# Find the smallest positive integer $x$ satisfying $\gcd(x^n+a,(x+1)^n+a)>1$

Given positive integers $$n$$ and $$a$$, I'd like to ask how to find the smallest positive integer $$x$$ satisfying $$\gcd(x^n+a,(x+1)^n+a)>1$$?

I try using the extended Euclidean algorithm on the two polynomials to find the greatest common divisor $$\frac{p}{q}$$. If $$p$$ is small, then we just need to check the solutions to $$x^n+a \equiv 0 \ (mod \ d)$$ where $$d$$ divides $$p$$. Otherwise, it seems much harder.

I also notice that $$gcd(n,\phi(d))$$ should be greater than $$1$$ in order to have a solution, which helps filter many unfavorable $$d$$.

• Did you encounter an example that seems computationally difficult? Jan 2, 2019 at 18:48
• For example, $n=19$ and $a=2$. Both $p$ and $q$ are extremely large and cannot be factored easily.

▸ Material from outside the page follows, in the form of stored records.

C16H14N2O4S (P2_1) by r2SCAN+rVV10 => per-atom electron population of the occupied C(2p) states 2.8, DOS-weighted average of E − E_VBM over occupied C 2p states -4.69 eV, per-atom electron population of the occupied H(1s) states 0.7, DOS-weighted average of E − E_VBM over occupied H 1s states -5.54 eV, per-atom electron population of the occupied O(2p) states 4.6, DOS-weighted average of E − E_VBM over occupied O 2p states -3.87 eV
K2CaSnS4 (I-42m) by r2SCAN+rVV10 => formation energy -1.41 eV atom⁻¹
PdCu2Ga2 (C2/m) by DFT (r2SCAN) => shortest Cu–Ga distance 2.57 Å, shortest Pd–Ga distance 2.61 Å
Ag2MnS3 (Cc) by DFT (r2SCAN) => per-atom electron population of the occupied Ag(4d) states 9.7, occupied Ag 4d band center relative to the Fermi level -3.65 eV, per-atom electron population of the occupied Mn(3d) states 5.3, occupied Mn 3d band center relative to the Fermi level -3.07 eV, per-atom electron population of the occupied S(3p) states 4.8, occupied S 3p band center relative to the Fermi level -3.22 eV
Au5Zn2 (Ibam) by DFT (r2SCAN) => 450 nm reflectance 65 %, 550 nm reflectance 69 %, 633 nm reflectance 75 %, 650 nm reflectance 76 %
TaSbS4 (P2/m) by r2SCAN+rVV10 => elastic modulus c44 4.7 GPa, elastic modulus c55 7.9 GPa, elastic modulus c66 58.8 GPa, elastic modulus c15 1.0 GPa, elastic modulus c25 -1.6 GPa, elastic modulus c35 -0.2 GPa
Sr2CaPt7B2 (R-3m) by DFT (r2SCAN) => bulk modulus K 144 GPa
Ba3ZnP3 (Cmce) by r2SCAN+rVV10 => volume 30.1 Å^3/atom
RuPdAl2 (P4/mmm) by DFT (r2SCAN) => formation energy -0.90 eV atom⁻¹
Sr6ZrO8 (Fm-3m) by DFT (r2SCAN) => B/G 1.59, longitudinal wave velocity 6.01 km/s, transverse acoustic velocity 3.52 km/s, average sound velocity 3.90 km/s, T_Debye 448 K, κ_ph,min 1.1 W/(m K)
Ca3Mg2Cu7 (R-3m) by DFT (r2SCAN) => electronic DOS at the Fermi energy 0.51 per eV per atom
Mg5Zn2In (I4/mcm) by DFT (r2SCAN) => optical dielectric constant (real part, 633 nm) -29, ε_2 at 633 nm 18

I believe the case is quite common for large $n$. Jan 3, 2019 at 4:13
• The procedure I've suggested below gives the resultant as $$1103 \cdot 87211 \cdot 31308253657 \cdot 818790224665362763936013994101920313,$$ and trying $p=1103, 87211, \ldots$ we find $x\bmod p=473, 836, \ldots$ with $473$ the solution. Jan 3, 2019 at 7:31
• Funny - for $n=19$ and $a=6$ the resultant appears to be prime, thus the smallest (!!!) solution is $$x=1578270389554680057141787800241971645032008710129107338825798$$ Jan 3, 2019 at 7:48

I don't quite understand what does $$\gcd(y^n+a,(y+1)^n+a)$$ give you if it is computed over $$\mathbb{Z}[y]$$ (if it is roughly what you do; otherwise, probably, we're talking about the same thing).
On the other hand, if $$x$$ is the solution, $$d=\gcd(x^n+a,(x+1)^n+a)$$, and $$p$$ is a prime divisor of $$d$$, then $$x$$ is a common root over $$\mathbb{Z}/p\mathbb{Z}$$ of these two polynomials, and this implies that $$p$$ divides their resultant, which (up to sign, depending on the definition taken) is equal to $$\det\{r_{i,j} : 1\leqslant i,j\leqslant n\},\qquad r_{i,j}=\begin{cases}-a\binom{n}{j-i},& i < j\\ \hfill\binom{n}{i-j},& i\geqslant j\end{cases}$$ (resembling the "binomial circulant" a.k.a. Wendt's determinant).
Moreover, let $$n=p^k m$$ with $$p\nmid m$$. Then, over $$\mathbb{Z}/p\mathbb{Z}$$, we have $$\gcd(y^n+a,(y+1)^n+a)=g^{p^k}(y),\quad g(y)=\gcd(y^m+a,(y+1)^m+a).$$ As we must clearly have $$p\nmid a$$, $$x$$ is a root of $$g(y)$$, and in fact a simple one (because $$y^m+a$$ has only simple roots).
This suggests the following idea. For each $$p$$ found, we solve $$g(x)=0$$ in $$\mathbb{Z}/p\mathbb{Z}$$ (I can only suggest general root-finding methods here, such as random splitting), and apply Hensel's lifting to get solutions in $$\mathbb{Z}/p^k\mathbb{Z}$$ (if needed). If $$x$$ exists at all, then its value modulo $$p^k$$ must stabilize eventually (for large enough $$k$$).